I have a model with two constraints. The first constraint is a big M constraint, which I am trying to reformulate as an indictor constraint. I have tried to follow the syntax given in the documentation, but I don’t get a correct answer when I use indicator constraints. How can I write this using indicator constraints?

model = Model()
@variable(model,a >= 0.0)
M = 1000
@constraint(model,constraint1[j in 1:4], M*y[j]-sum(l[j,i]*x[i] for i in 1:4) + a >= 0) # l is a matrix containing data
@constraint(model,constraint2, sum(y[j] for j in 1:4) <= 2)
# Attempt 1. Use variable y as indicator constraint in constraint1. No changes to constraint2
@constraint(model,constraint1[j in 1:4], y[j] => {- sum(l[j,i]*x[i] for i in 1:4) + a >= 0})
@constraint(model,constraint2, sum(y[j] for j in 1:4) <= 2)
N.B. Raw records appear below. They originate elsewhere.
Computed values

ordered Mg0.5Cd0.5Te [P3m1, No. 156], (11-20) surface | r2SCAN+rVV10 | surface energy σ: 0.39 J/m2
SrCo2V2O8 [I41cd] | r2SCAN+U | maximum local magnetic moment: 2.58 μB | volume magnetization μ_0M: 0.00 T | E(lowest non-FM order) − E(FM): -14 meV per magnetic atom
LiBSe2 [I-42d] | r²SCAN | V/N: 17.8 A^3/atom
Sr16Co7SnTe8O48 [P-1] | r2SCAN+U | shear modulus of elasticity: 60 GPa | tensile modulus: 157 GPa
AlB15As8P8 [C2, No. 5] | r2SCANh | computed band-gap energy: 1.64 eV
ordered SiSe0.75S0.25 [Pmn2_1, No. 31] | HSE06 | computed smallest direct band-gap energy E_g,dir: 0.61 eV | computed E_g (with SOC): 0.56 eV | theoretical density: 3.81 g/cm³ | energy relative to competing phases: 567 meV atom⁻¹
CuPd5S8 (copper palladium sulfide) [F-43m, No. 216], (310) surface | r²SCAN | surface energy σ: 0.70 J/m2
PdRh2Te6 [C2/m] | r2SCAN+rVV10 | crystal elongation from the Wulff construction: 1.21 | flatness of the minimum-surface-energy crystal shape: 1.287 | largest {hkl} Wulff area fraction: 29 % | Wulff-shape surface energy Σγ_hkl A_hkl/ΣA_hkl: 0.68 J/m2 | ΔE_f (5 nm particle): -0.270 eV per atom | sphericity (Wulff construction): 0.91
MgHf4N5 (magnesium hafnium nitride) [C2/m, No. 12] | r²SCAN | V/N: 11.4 A^3/atom
CaZnBi2 [I4/mmm] | r²SCAN | computed band-gap energy: 0.00 eV
DyCo2Ge2 (dysprosium cobalt germanide) [I4/mmm, No. 139], (105) surface | r²SCAN | surface energy σ: 1.44 J/m2
Sc7Ag8YBa16O32 [I4/mmm, No. 139], (100) surface | r²SCAN | surface energy σ: 0.97 J/m2
yttrium oxytungstate (Y2WO6) [P2/c, No. 13] | HSE06 | computed band-gap energy: 4.86 eV
HgCd2Te3 [Cc] | HSE06 with spin-orbit coupling where it matters, at 300 K | hole density-of-states effective mass (HSE06): 0.71 mₑ
Ti3GaO [Cmcm] | LDA | bulk modulus B: 178 GPa
ordered IrSb0.125As2.875 [Pm, No. 6], (011) surface | r²SCAN | surface energy σ: 1.38 J/m2
MgSiO3 [Pbcn] | r²SCAN | V/N: 10.8 A^3/atom [observed: volume = 11.19 Å³/atom (diffraction)]
Sr-Pd-Cu compound SrPdCu [Imma, No. 74], (011) surface | r²SCAN | surface energy σ: 0.75 J/m2
In2AlSb3 [I-4m2] | HSE06 with spin-orbit coupling where it matters, averaged at 300 K, over all directions | HSE06 mean hole effective mass m_h*: 0.28 mₑ
3C-SiC [F-43m], Co on Si's site | r2SCAN, against HSE06's band edges | donor level below the CBM: 0.81 eV | E_A − E_V: 1.84 eV | min(E_T − E_V, E_C − E_T) for the deepest defect level: 0.81 eV
Y-Zr-Ga compound YZrGa [P6_3/mmc, No. 194] | r²SCAN | computed band-gap energy: 0.00 eV
Pd7Au [Fm-3m] | r²SCAN | maximum local magnetic moment: 0.37 μB | volume magnetization μ_0M: 0.21 T | unsigned degree of spin polarisation at E_F: 49 % | E(lowest non-FM order) − E(FM): 6 meV per magnetic atom
Rb3KCdCl6 (rubidium potassium cadmium chloride) [R-3c, No. 167] | r2SCAN+rVV10 | formation energy from the elements: -2.10 eV per atom
BeSiO3 [P2_1, No. 4] | HSE06 | computed band-gap energy: 7.58 eV
SrRu2O6 [P-31m], neutral O vacancy | r²SCAN | change in total supercell magnetisation on introducing a vacancy: 0.00 μB
Ca4Ti4O11 [P1] | r²SCAN | V/N: 11.9 A^3/atom
FeCaP2O7 [P-1, No. 2] | r2SCAN+U | theoretical density: 3.53 g/cm³ | energy relative to competing phases: -2 meV atom⁻¹
Ca2Pd5P2 [P4/mmm], (001) surface | r²SCAN | work function φ: 2.17 eV
Pd-Zn compound Pd4Zn [R-3m, No. 166] | r²SCAN | theoretical density: 11.14 g/cm³ | energy relative to competing phases: 77 meV atom⁻¹ | cohesion energy: 3.79 eV per atom | total density of states (TDOS) at E_F: 0.72 per eV per atom
half-Heusler yttrium palladium bismuthide | r²SCAN | formation energy from the elements: -1.05 eV per atom
Ti3C2P [P6_3/mmc, No. 194] | r²SCAN | shear modulus of elasticity: 147 GPa | tensile modulus: 359 GPa
ordered Sn0.125Ge0.875 [P-43m, No. 215], Mg at an interstitial site | r²SCAN (remark: sensitive to the k-mesh) | E_b of one added Mg atom: -1.71 eV | insertion voltage for a single Mg atom: -0.85 V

MoNbSe4 (molybdenum niobium selenide) [P-6m2, No. 187], at 2 GPa | PBE+rVV10L | DOS within ~0.2 eV of E_F 0.451 states/eV per atom
wurtzite mercury telluride | LDA | atomic volume 33.6 A^3/atom [lab value: HgTe (F-43m): volume = 33.70 Å³/atom (diffraction)]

# Attempt 2 Define another variable z for indicator. No changes to constraint2
@constraint(model,constraint1[j in 1:4], z[j] => {y[j] - sum(l[j,i]*x[i] for i in 1:4) + a >= 0})
@constraint(model,constraint2, sum(y[j] for j in 1:4) <= 2)

Hi John, Can you be more specific about what is incorrect? Is there an error, or a result that doesn’t satisfy your requirements? What solver are you using?

1 Like

In your first model, the constraint is active when y[j] == 0, and ignored when y[j] == 1.

In contrast, your indicator constraints are active when y[j] == 1.

Per the documentation, Constraints · JuMP, use !y[j] => {} to activate the indicator constraint on y[j] == 0.

1 Like

I am using Cbc solver. The log shows the problem as unbounded.

I have tried that as well, but still it shows the problem unbounded. I have given a complete example below.

function run_func(n_x,num)
	l = -float(rand(30:100,num,n_x)) .+ float(rand(80:140,1,n_x))
    n_sim = size(l,1)
    n_x = size(l,2)
	M = 1000
    m = Model(Cbc.Optimizer)
    @constraint(m,constraint,sum(x[i] for i =1:n_x) == 1)
	@constraint(m,constraint1[j in 1:n_sim], M*y[j]-sum(l[j,i]*x[i] for i in 1:n_x) + a >= 0)
#	@constraint(m,constraint1[j in 1:n_sim], !y[j] => {a  >= sum(l[j,i]*x[i] for i in 1:n_x)})

    @constraint(m,constraint2, sum(y[j] for j in 1:n_sim)<=0.05*num)


Could it be related to this github issue?

Yes, Cbc has some issues with SOS constraints. Try a solver with native support for indicator constraints like Gurobi or CPLEX.